Better Living Through Thinking

Stevey's Blog Rants: Code's Worst Enemy

Fri, 28 Dec 2007

Excerpt from a recent blog post from Steve Yegge:

<http://steve-yegge.blogspot.com/2007/12/codes-worst-enemy.html>

I happen to hold a hard-won minority opinion about code bases. In particular I believe, quite staunchly I might add, that the worst thing that can happen to a code base is size.

I say "size" as a placeholder for a reasonably well-formed thought for which I seem to have no better word in my vocabulary. I'll have to talk around it until you can see what I mean, and perhaps provide me with a better word for it. The word "bloat" might be more accurate, since everyone knows that "bloat" is bad, but unfortunately most so-called experienced programmers do not know how to detect bloat, and they'll point at severely bloated code bases and claim they're skinny as a rail.

Good thing we're not talking to them, eh?

I say my opinion is hard-won because people don't really talk much about code base size; it's not widely recognized as a problem. In fact it's widely recognized as a non-problem. This means that anyone sharing my minority opinion is considered a borderline lunatic, since what rational person would rant against a non-problem?

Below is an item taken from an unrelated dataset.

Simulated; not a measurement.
{"formula": "MnPd2Au", "space_group": "Fm-3m", "property": "magnetic ground state among collinear orders", "method": {"name": "r²SCAN", "program": "dft", "known_error": "On metals of V to Ni other than oxides and halides in our tests, it told rightly whether a magnet has a net moment or is an antiferromagnet in 82 of 96, made strong magnets' net moments 14% too large on average, and gave moments to 13 of 22 that have no magnetic order. Its competing phases and elements may have used any of our builds. Put on one zero, their energies agreed within 0.13 meV per atom in nine of ten, but about one magnetic run in fifty ended in another state."}, "notes": ["The moments are spins alone, and a site's is that within a sphere whose radius is about 0.4 of its atom's shortest bond.", "The values with spin–orbit coupling rest on a further run, with no atom moved and the spins started along c. All the others leave it out.", "Plain r²SCAN's moments in the antiferromagnetic metals that we tested were about right where the measured ones are large, but 1 to 2 μB too high where those are about 2 μB or less. Plain r²SCAN also gives moments, small or large, to many metals that have no magnetic order."], "caution": "Some of these results are doubtful; see the notes after them.", "structure": {"cell": {"a": 6.313}, "sites": [["Mn", "4a", 0, 0, 0], ["Pd", "8c", 0.25, 0.25, 0.25], ["Au", "4b", 0.5, 0.5, 0.5]], "relaxed_in": "r²SCAN", "starting_structure": "a calculated one from the Alexandria database"}, "values": {"magnetic_order": "antiferromagnetic", "kind_of_order_is_decided_in_this_method": false, "net_moment_μB_per_formula_unit": 0.0, "site_moments_μB": {"Mn": [4.29, -4.29], "Au": [0.04, -0.04]}, "with_spin_orbit": {"sizes_of_spin_moments_μB": {"Mn": 4.29}}, "without_it_on_the_same_k_points": {"sizes_of_spin_moments_μB": {"Mn": 4.29}}, "list_of_orders": [{"order": "the ground state's order (spins opposed in 2/3 of the Mn–Mn pairs at 4.46 Å and none at 6.31 Å)", "energy_meV_per_magnetic_atom": -26}, {"order": "spins opposed in half of the Mn–Mn pairs at 4.46 Å and all at 6.31 Å", "energy_meV_per_magnetic_atom": -16.0}, {"order": "spins opposed in 2/3 of the Mn–Mn pairs at 4.46 Å and 1/3 at 6.31 Å", "energy_meV_per_magnetic_atom": -9.6}, {"order": "parallel spins", "energy_meV_per_magnetic_atom": 0}]}, "ground_state": {"method": "r²SCAN", "program": "dft", "energy_above_hull_meV_per_atom": 64}, "notes_on_the_results": {"notes": ["By their coarse meshes of k-points, the list's energies can be several meV off.", "The crystal lies 64 meV per atom above another structure of this formula, one from Alexandria in space group P4/mmm.", "The magnetic order is undecided, since the lowest states are too close to rank with confidence. One of them has a net moment of 4.7 μB per formula unit, and the values are for another. Spins are opposed in 2/3 of the Mn–Mn pairs at 4.46 Å and in none at 6.31 Å. The spins form alternating (100) layers, 3.2 Å apart.", "This is the lowest state found from four collinear starts. The list's distances and energies, per Mn, are from rougher runs with fewer k-points, on the structure relaxed from parallel spins. With the full k-points, and relaxed only where that promised a gain, this state lies 3.6 meV per Mn below parallel spins. Relaxing this order promised next to no gain, so its structure is the one to which the parallel start relaxed.", "The list's differences are far larger than the final runs', so its states probably have other fillings of the orbitals, and those differences aren't couplings of the spins."]}}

People in the industry are very excited about various ideas that nominally help you deal with large code bases, such as IDEs that can manipulate code as "algebraic structures", and search indexes, and so on. These people tend to view code bases much the way construction workers view dirt: they want great big machines that can move the dirt this way and that. There's conservation of dirt at work: you can't compress dirt, not much, so their solution set consists of various ways of shoveling the dirt around. There are even programming interview questions, surely metaphorical, about how you might go about moving an entire mountain of dirt, one truck at a time.

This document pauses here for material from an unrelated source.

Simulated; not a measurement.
{"formula": "CsHg2S2Cl", "space_group": "Pmmn", "property": "Bader charges", "method": {"name": "r²SCAN+rVV10, with Bader's analysis of the density", "program": "our DFT code", "known_error": "In our tests on over 100 crystals, our DFT code's and VASP's mean charges of an element differed by 0.01 e in the median, and by about 0.3 e at most, in perchlorates, where our DFT code's match a calculation with all the electrons."}, "notes": ["Sites are numbered by element in the order of the structure's list, and are given only where an element's atoms differ by 0.05 e or more.", "A Bader charge is not an oxidation state: in a salt it's usually smaller, and in an alloy it also counts how the atoms share the space.", "Our own script averages the atoms' charges, and gives any maximum of the density on a bond between two like atoms of a non-metal or metalloid to those atoms.", "The values leave out spin–orbit coupling.", "The remaining notes are on the crystal's structure and ground state.", "The gap in r²SCAN+rVV10 is typically 20 to 30% too narrow, by our tests."], "values": {"mean_charges_e": {"Cs": 0.84, "Hg": 0.57, "S": -0.58, "Cl": -0.81}, "charges_of_unlike_sites_e": {"S1": -0.53, "S2": -0.64}, "mean_basin_volumes_Å3": {"Cs": 36.8, "Hg": 26.1, "S": 29.3, "Cl": 37.2}}, "structure": {"origin_choice": 2, "cell": {"a": 5.453, "b": 6.61, "c": 10.257}, "sites": [["Cs", "2a", 0.25, 0.25, 0.0019], ["Hg", "4e", 0.25, 0.0007, 0.6408], ["S", "2a", 0.25, 0.25, 0.4781], ["S", "2b", 0.25, 0.75, 0.8027], ["Cl", "2b", 0.25, 0.75, 0.1974]], "relaxed_in": "r²SCAN+rVV10", "starting_structure": "a calculated one from the Alexandria database"}, "ground_state": {"method": "r²SCAN+rVV10", "program": "our DFT code", "energy_above_hull_meV_per_atom": 108, "magnetic_order": "none"}, "notes_on_the_results": {"notes": ["The remaining notes are on the crystal's structure and ground state.", "The crystal's relaxation began in space group P2_1/m with 12 atoms in the primitive cell, and ended within 0.03 Å of the higher symmetry of space group Pmmn."]}, "run_times": {"this_property": ["Our DFT code, r²SCAN+rVV10 single point with Bader charges (12 atoms, 108 k-points): 15 s on 16 vCPUs (Intel Xeon)."]}}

Industry programmers are excited about solutions to a big non-problem. It's just a mountain of dirt, and you just need big tools to move it around. The tools are exciting but the dirt is not.

My minority opinion is that a mountain of code is the worst thing that can befall a person, a team, a company. I believe that code weight wrecks projects and companies, that it forces rewrites after a certain size, and that smart teams will do everything in their power to keep their code base from becoming a mountain. Tools or no tools. That's what I believe.